**Work task**
Every line below from the one containing "- MoCo8 (space" through the one containing "- Ca3Ru4Ge4 (space" must be transcribed exactly. Omit all lines outside that stretch.

*** Data provided ***

Computed values

- LuPtSi (space group Pnma): DFT-r2SCAN stiffness matrix element C44 94.9 GPa, stiffness matrix element C55 77.3 GPa, stiffness matrix element C66 54.2 GPa
- orthorhombic barium disilicate: DFT-r2SCAN rate of change of the band gap with pressure 64.2 meV/GPa, theoretical band-gap deformation potential dE_g/d ln V -3.65 eV, theoretical hydrostatic deformation potential of the lowest direct gap (dE/d ln V) -3.17 eV, B 56.9 GPa
- Ca2IrCuAl4 (space group Amm2): DFT-r2SCAN stiffness matrix element C44 40.2 GPa, stiffness matrix element C55 37.2 GPa, stiffness matrix element C66 77.7 GPa
- Na5AlO4 (space group Pmmn): r2SCAN shifted to the HSE06 gap RI at 589 nm (along a) 1.58, RI at 589 nm (along b) 1.60, refractive index nc at 589 nm 1.58
- BiFeO(AsO4) (space group P-1): r2SCAN+U abs(m_spin) on Fe (SOC) 3.43 μ_B
- MgPd5Al2 (space group Pbam): DFT-r2SCAN Mg–Pd nearest-neighbor distance 2.58 Å, Pd–Al nearest-neighbor distance 2.59 Å
- MgCr3O(PO4)3 (space group P2_1/m): r2SCAN+U total magnetic moment per atom 0.1 Bohr magnetons per atom
- Sr3Ni2Cu4P6 (space group Immm): DFT-r2SCAN magnitude of the Cu quadrupole coupling constant 9.85 MHz, highest ν_NQR(Cu) 5.02 MHz
- K2BiHgO4 (space group C2): r2SCAN shifted to the HSE06 gap long-wavelength refractive index 2.13, ion-clamped dielectric constant 4.55, real refractive index (589 nm) 2.71, optical birefringence (λ → ∞) 0.242, birefringence at 589 nm 0.621, threshold energy for direct absorption of 1 per micrometer 1.92 eV
- zavaritskite (bismuth oxyfluoride) (space group P4/nmm): r2SCAN shifted to the HSE06 gap refractive index perpendicular to the c axis at 589 nm 2.21, refractive index nc at 589 nm 2.12 [experiment: refractive index = 2.213 (zavaritskite, at 589 nm, in the basal plane), refractive index = 2.213 (zavaritskite, at 589 nm)]
- MoCo8 (space group I4/mmm): DFT-r2SCAN partial DOS of Mo 4d states at EF per eV and Mo atom 2.04, partial DOS of Co 3d states at EF per eV and Co atom 0.73
- Ca3Ru4Ge4 (space group I-43m): DFT-r2SCAN free-carrier plasma energy without interband screening 2.00 eV, lowest bulk plasmon energy 13.78 eV, solar absorptance at zero transmittance 48 %, T_lum (film thickness 10 nm) 38 %, ⟨ε2^inter⟩ (800–2500 nm) 37
- SrNi2Ga2 (space group Fddd): DFT-r2SCAN free-carrier plasma frequency 3.38 eV, square root of the mean-square Fermi velocity 3.97 ×10⁵ m/s, figure of merit ρ0λ 18.4 ×10⁻¹⁶ Ω m², plasma frequency along the direction where it is lowest 3.02 eV, largest intraband plasma frequency 3.77 eV, product of resistivity and electron mean free path along the most favourable axis 16.1 ×10⁻¹⁶ Ω m²
- Au2NbAl (space group P4/mmm): DFT-r2SCAN ΔHf -0.3 eV atom⁻¹
- Gd3MnAlS7 (space group P6_3): DFT-r2SCAN hole effective mass mh* in the (001) plane 7.0 m₀, c-axis hole mass mh,c 3.0 m₀
- RbCu3S2 (space group C2/m): DFT-r2SCAN electron effective mass perpendicular to the ab plane 0.28 m₀, electron effective mass along [010] 0.32 m₀, electron effective mass along a 0.33 m₀
- ScSeCl (space group P4_2/mmc): r2SCAN+rVV10 hole effective mass mh* in the (001) plane 0.80 m₀, c-axis hole mass mh,c 1.4 m₀
- vacancy-ordered double perovskite cesium hexaiodostannate: DFT-HSE06 theoretical energy gap 0.8 eV
- HfPt5 (space group Cmmm): DFT-r2SCAN theoretical band gap including spin-orbit coupling 0.00 eV
- SrNi3Zn2 (space group P6/mmm): DFT-r2SCAN imaginary part of the interband dielectric function at 0.5 eV 30, imaginary part of the interband dielectric function at 0.75 eV 37, imaginary part of the interband dielectric function at 1 eV 33, imaginary part of the interband dielectric function at 1.25 eV 37, imaginary part of the interband dielectric function at 1.5 eV 24, imaginary part of the interband dielectric function at 2 eV 12
- C22H18N4O2 (space group P-1): r2SCAN+rVV10 shifted to the HSE06 gap refractive index at 589 nm in a direction 18° from the b axis 1.70, RI at 589 nm (44° from the c axis) 2.00, RI at 589 nm (48° from the c axis) 2.23
- Ruddlesden-Popper distrontium iridium tetroxide: DFT-r2SCAN relative change in magnetic moment per unit volumetric strain, (dM/M)/(dV/V) 0.11, B 143 GPa [experiment: bulk modulus = 162 GPa (20 K, synchrotron powder XRD in a diamond anvil cell with helium)]
- K4Ru2OF10 (space group I4/mmm): DFT-r2SCAN K 3p orbital occupancy per atom 6.0, VBM-referenced center of mass of the occupied K 3p partial DOS -12.37 eV, Ru 4d orbital occupancy per atom 5.8, VBM-referenced center of mass of the occupied Ru 4d partial DOS -3.25 eV, O 2p orbital occupancy per atom 4.5, VBM-referenced center of mass of the occupied O 2p partial DOS -6.48 eV
- TlInGa2I8 (space group I-4m2): r2SCAN+rVV10 Ga–I nearest-neighbor distance 2.56 Å, In–I nearest-neighbor distance 3.46 Å, Tl–I nearest-neighbor distance 3.48 Å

Calculated properties

Calculations on Rh<sub>3</sub>Ga (Imm2) with DFT (r2SCAN) yield an ε<sub>1</sub> at 633 nm of -9.0 and an ε<sub>2</sub> at 633 nm of 29.
With DFT (r2SCAN), we obtain for SrZn<sub>2</sub>Si<sub>2</sub> (P4/nmm) a reflectance at a wavelength of 450 nm of 55 %, a reflectance at a wavelength of 550 nm of 48 %, a reflectance at a wavelength of 633 nm of 43 % and a reflectance at a wavelength of 650 nm of 42 %.
Calculations on PtAg$_2$Cl$_6$ (R$\bar{3}$, no. 148) with r2SCAN+rVV10 yield a minimum Pt–Cl interatomic distance of 2.33 Å and a minimum Ag–Cl interatomic distance of 2.59 Å.
Calculations on C<sub>18</sub>H<sub>6</sub>Mn<sub>3</sub>O<sub>12</sub> (P2<sub>1</sub>/c) with r2SCAN+rVV10 yield a m<sub>e</sub>* at 2° from the (100) plane normal of 4.4 m0, a conduction-band effective mass at 2° from the c axis of 7.9 m0 and an electron effective mass along b of 29 m0.
Calculations on Ta<sub>3</sub>TeI<sub>7</sub> (P6<sub>3</sub>mc) with r2SCAN+rVV10 yield a 5p orbital population per I atom (occupied states) of 5.1 and a centre of gravity of the occupied I 5p states with respect to the top of the valence band of -3.18 eV.
With hybrid DFT (HSE06), we obtain for K<sub>2</sub>Tl<sub>2</sub>CrCl<sub>6</sub> (C2/m) a theoretical minimum direct energy gap of 3.16 eV and a theoretical band gap with SOC of 3.10 eV.
With DFT (r2SCAN), we obtain for Zr<sub>3</sub>Zn<sub>2</sub> (P4<sub>2</sub>/mnm) a mean atomic volume of 19.6 Å³/atom.
With r2SCAN+rVV10, we obtain for Ca<sub>3</sub>Se<sub>2</sub>S (P-3m1) a minimum Ca–S interatomic distance of 2.87 Å and a minimum Ca–Se interatomic distance of 2.94 Å.
Calculations on PtAg<sub>6</sub>Au<sub>8</sub> (R-3) with DFT (r2SCAN) yield an unscreened plasma frequency of 5.36 eV, a v<sub>F</sub>,rms of 8.55 ×10⁵ m/s, a figure of merit ρ<sub>0λ</sub> of 15.8 ×10⁻¹⁶ Ω m², a lowest free-carrier plasma energy of 5.06 eV, a maximum plasma frequency of 5.50 eV and a ρλ along the most favorable axis of 15.4 ×10⁻¹⁶ Ω m².
With DFT (r2SCAN), we obtain for ScZr3In (Cmcm) a formation energy from the elements of -0.15 eV per atom.
Calculations on LaScCu2Sn2 (P-3m1) with DFT (r2SCAN) yield a V<sub>zz</sub>(La) of -3.72 ×10²¹ V/m², a η<sub>Q</sub>(La) of 0.00, a magnitude of C<sub>Q</sub>(La) of 18.5 MHz, a highest NQR transition frequency for La of 3.97 MHz, a V<sub>zz</sub>(Sc) of -0.11 ×10²¹ V/m² and a η<sub>Q</sub>(Sc) of 0.00.
Calculations on LaZn<sub>3</sub>Ge (Cmcm) with DFT (r2SCAN) (remark: metallic, and in good metals electrons carry most of the heat) yield an electronic thermal conductivity from the Wiedemann–Franz law at 300 K of 35 W m⁻¹ K⁻¹, a B/G ratio of 1.69, a longitudinal speed of sound of 4.57 km/s, a S-wave velocity V<sub>S</sub> of 2.63 km/s, an average sound speed v<sub>avg</sub> of 2.92 km/s, a characteristic Debye temperature Θ of 325 K and a theoretical minimum κ<sub>L</sub> of 0.76 W m⁻¹ K⁻¹.
Calculations on GaBF<sub>4</sub> (I-42m) with hybrid DFT (HSE06) yield a theoretical minimum direct energy gap of 6.23 eV and a theoretical band gap with SOC of 6.04 eV.
With DFT (r2SCAN), we obtain for Li<sub>2</sub>PbGeSe<sub>4</sub> (I-42m) a formation energy from the elements of -0.85 eV per atom.
With DFT (r2SCAN), we obtain for BaCuZn<sub>2</sub> (R-3m) an unscreened plasma frequency of 5.13 eV, a v<sub>F</sub>,rms of 6.11 ×10⁵ m/s, a figure of merit ρ<sub>0λ</sub> of 13.3 ×10⁻¹⁶ Ω m², a lowest free-carrier plasma energy of 2.95 eV, a maximum plasma frequency of 5.93 eV and a ρλ along the most favorable axis of 10.7 ×10⁻¹⁶ Ω m².
With DFT (r2SCAN), we obtain for LiMgPdF<sub>6</sub> (P4<sub>2</sub>nm) an opposite-spin valence band edge below the VBM of 1.12 eV and an absolute difference between majority- and minority-spin CBM energies of 0.56 eV.
With DFT (r2SCAN), we obtain for Sc5Mg2Cu2Ag (P4/mbm) a D(E<sub>F</sub>) of 0.92 per eV per atom.
With DFT (r2SCAN), we obtain for Yb<sub>2</sub>Sn (P6<sub>3</sub>/mmc) an ε<sub>1</sub> at 633 nm of 9.0 and an ε<sub>2</sub> at 633 nm of 19.
With r2SCAN+rVV10, we obtain for CsAgLaBr<sub>6</sub> (C2) a m<sub>e</sub>* of 38.00 m0.
With DFT (r2SCAN), we obtain for Mg<sub>2</sub>InOsO<sub>6</sub> (R3) a mean atomic volume of 11.0 Å³/atom.
Calculations on Ho<sub>3</sub>Ir<sub>2</sub>Ge<sub>3</sub> (Cmcm) with DFT (r2SCAN) yield a minimum Ir–Ge interatomic distance of 2.47 Å, a minimum Ho–Ir interatomic distance of 2.96 Å and a minimum Ho–Ge interatomic distance of 2.99 Å.
Calculations on ScNi<sub>2</sub>Zn (I4/mmm) with DFT (r2SCAN) yield a mean atomic volume of 13.4 Å³/atom.
Calculations on C<sub>24</sub>H<sub>8</sub>O<sub>6</sub> (P2<sub>1</sub>/c) with r2SCAN + spin-orbit coupling yield a SOC-induced valence-band spin splitting of 0.00 meV, a k-linear spin-splitting coefficient of the valence band of 0.00 eV Å, a spin-splitting energy ΔE (CB) of 0.00 meV and a SOC-induced spin-splitting parameter α (conduction band) of 0.00 eV Å.
Calculations on La<sub>2</sub>ZnRhO<sub>6</sub> (R-3) with hybrid DFT (HSE06) yield a theoretical minimum direct energy gap of 1.40 eV.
Calculated properties

[r²SCAN+rVV10] O₃SeSi₂ [No. 8], (111) face: surface energy σ = 1.06 J/m2
[PBEsol] N₆Pb₂S₂Sc₉ [No. 164]: compression modulus = 122 GPa
[r²SCAN+rVV10] CdS (cadmium sulfide) [No. 12]: ΔE_f = -0.73 eV atom⁻¹ [measured: CdS (P63mc): formation enthalpy -144 kJ/mol, or -0.746 eV/atom (298 K)]
[r²SCAN+rVV10] Sn₂O₃ (tin sesquioxide) [No. 148]: ΔE_f = -1.67 eV atom⁻¹
[r²SCAN] Nb16N17 [Pmm2]: compression modulus = 330 GPa
[r²SCAN+rVV10] CaSe₂Sn [No. 123], (110) face: surface energy σ = 0.46 J/m2
[r²SCAN+rVV10] Cl₄I₂K₂PbSn [No. 14]: calculated VBM–CBM gap = 2.08 eV
[the study of doping limits (r²SCAN, against HSE06's band edges)] Hf₂O₁₀Sn₃ [No. 65]: n-type pinning energy below the CBM = -1.33 eV
[HSEsol] RbNbO₃ (rubidium niobate) [No. 99]: mean atomic volume = 15.8 Å³ per atom [measured: RbNbO3 (P-1): volume 17.24 Å³/atom (diffraction)]
[r²SCAN+U+rVV10] F₂O₃Ti₂ [No. 65]: compression modulus = 178 GPa
[HSE06] Al₅BiLa₁₂Mg₃Se₂₇ [No. 1]: calculated E_g (with SOC) = 1.90 eV
[r²SCAN] ScAl(BO3)2 [R-3]: net magnetic moment μ = 0.00 μB/atom
[PBEsol] Hf₂Sb [No. 139], V_Hf×, under hafnium-rich conditions: defect formation enthalpy ΔH_f = 0.94 eV
[r²SCAN] CoZn [No. 123]: crystallographic density D_x = 8.56 g cm⁻³, energy above the convex hull of competing phases = 71 meV atom⁻¹, atomization energy per atom = 3.09 eV atom⁻¹, density of states at the Fermi level = 0.59 per eV per atom
[r²SCAN] MnFe5Al6 [Cmmm]: surface energy γ of the lowest-energy face in its most stable termination = 1.54 J/m2, Φ (lowest-energy face, lowest-energy termination) = 4.59 eV, top-view Al coverage of the most stable facet = 63 %
[r²SCAN+rVV10] HgP₃Si₂₁Zn₃ [No. 164]: ΔE_f = -0.05 eV atom⁻¹
[r²SCAN] B20-type manganese monogermanide: stabilization energy of the lowest collinear or noncollinear state relative to the ferromagnet = 19 meV per magnetic atom
[HSE06] O₆Si₂Zr [No. 15]: calculated VBM–CBM gap = 6.79 eV
[r²SCAN+rVV10] CaMgTe2 [Pnma]: crystallographic density D_x = 4.57 g cm⁻³, energy above the convex hull of competing phases = 43 meV atom⁻¹, atomization energy per atom = 3.69 eV atom⁻¹
[r²SCAN] RbS₂Th [No. 166], (10-14) face: workfunction = 1.84 eV
[HSE06] Cu₃LiO₈P₄Y₈ [No. 186]: calculated VBM–CBM gap = 1.22 eV
[r²SCAN] B₂₆Li₂Sr₃ [No. 65]: mean atomic volume = 9.8 Å³ per atom
[r²SCAN] HfTi2SiC2 [P63/mmc], rich: C: γ (most stable face and termination, C-rich limit) = 2.03 J/m2, C-rich-limit work function ϕ of the energetically favoured termination of the easiest-to-form face = 3.93 eV
[a calculation of effective masses (r²SCAN on HSE06's structure, without spin-orbit coupling)] Be₂Ga₅P₅Se₂ [No. 44]: ⟨m_h*⟩ = 0.35 m₀, m_h* along the lightest direction = 0.15 m₀, effective hole mass m_h* along the direction of largest mass = 20.14 m₀, density of states effective mass of holes m_dh = 0.72 m₀, energy separation between the highest and second-highest valence bands at the VBM k-point = 0.38 eV, smallest separation ΔE_min to the next band for near-edge hole states = 0.08 eV
[r²SCAN] Au₃Sb₄Y₃ [No. 220]: ΔE_f = -0.93 eV atom⁻¹
[r²SCAN] Li₁₁Nb₃O₁₇W [No. 8], (110) face: surface energy σ = 0.78 J/m2
[r²SCAN] Au₃N₄Ti₆ [No. 156] (remark: the magnetic order is undecided): maximum local magnetic moment = 0.63 Bohr magnetons, μ_0M = 0.00 T, abs(P(E_F)) = 0.00 %, energy advantage of parallel spin alignment over the best alternative arrangement = -1 meV per magnetic atom
[r²SCAN] C₄CrTa₃ [No. 166] (remark: the magnetic order is undecided): maximum local magnetic moment = 2.18 Bohr magnetons, μ_0M = 0.32 T, abs(P(E_F)) = 10 %, energy advantage of parallel spin alignment over the best alternative arrangement = 4 meV per magnetic atom
[HSE06, with the vacuum from r²SCAN+rVV10] Ta2Mo2O11 [R-3m], (0001) surface: HSE06 ionization potential = 9.76 eV, EA (HSE06) = 5.70 eV
[r²SCAN+rVV10] Ca₃SnTe₄ [No. 139], (100) face: IP = 4.25 eV
[r²SCAN] Hf₃MnO₂₄Ti₇W [No. 1] (remark: the magnetic order is undecided): maximum local magnetic moment = 4.16 Bohr magnetons, μ_0M = 0.14 T
[derived from a search for surface states (r²SCAN+rVV10)] AgMgBeAlTe4 [Pc] (remark: may differ on a face or cut of like energy): surface-to-bulk band gap ratio (semilocal DFT) = 100 %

*** End of Data provided ***

**Response to this exercise**
- MoCo8 (space group I4/mmm): DFT-r2SCAN partial DOS of Mo 4d states at EF per eV and Mo atom 2.04, partial DOS of Co 3d states at EF per eV and Co atom 0.73
- Ca3Ru4Ge4 (space group I-43m): DFT-r2SCAN free-carrier plasma energy without interband screening 2.00 eV, lowest bulk plasmon energy 13.78 eV, solar absorptance at zero transmittance 48 %, T_lum (film thickness 10 nm) 38 %, ⟨ε2^inter⟩ (800–2500 nm) 37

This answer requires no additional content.